Sunday, September 12, 2010

let us show you how it's done

When it was determined that dessert was urgently needed last night, I was the one who stepped up and got the job done. I was three-quarters of the way home when I received a text indicating that I should purchase candles. There had been a loud noise and power was out in the entire neighborhood. People were wandering around outside, as they are like moths and were apparently lost without a bright light to lure them back in. Ollie was also lost on the floor for a spell, although his unhappy squeaks were an effective tracking mechanism. See, here he is, found:
Our emergency lighting stash consists of: a tiny LED headlamp, two small candles, our phones, and three hanukkah candles. Aaron also got out Dylan's wooden menorah just to be thorough, but it does not actually provide any light. Dylan was already asleep and this morning wanted to know why the harmonica (= hanukkah + menorah) was out, and if presents had been exchanged. They had not. Also of note: the hanukkah candles do not last for multiple days. When the lights came back on a couple hours later a large cheer went up throughout the neighborhood. Go moths!

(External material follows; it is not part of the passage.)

DFT results

Co3Pd (Imm2) (spins alternating (100) planes) was studied in PBEsol, where its volume equals 11.7 Å³/atom. DyNi4Sn (P6/mmm) was studied in PBE, where its volume equals 15.4 Å³/atom.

It came about yesterday morning that Aaron had both kids and the snuff out on a walk in the woods by himself. Dylan, who has a bladder the size of a watermelon, has taken to announcing her need to use the facilities at the most inopportune of moments. When they were as far as possible from any actual facilities she indicated her intentions. That was fine, she's pretty good at peeing in the woods, but Aaron declined to return her underwear on the walk home for hygienic purposes. We have also been working on having her get better at calming herself down when she gets all het up instead of requiring Aaron to talk her through it, so when she protested about the underwear he let her go on about it while they walked home. Thus, to the homeowners along the norhternmost section of the lehigh valley trail, that is why there was a little girl wailing about getting her underwear back from a grown man for a good twenty minutes. Okay? Okay. Good. Moving on.


Dylan is persistently frustrated that she can't actually fly. She's working on it though.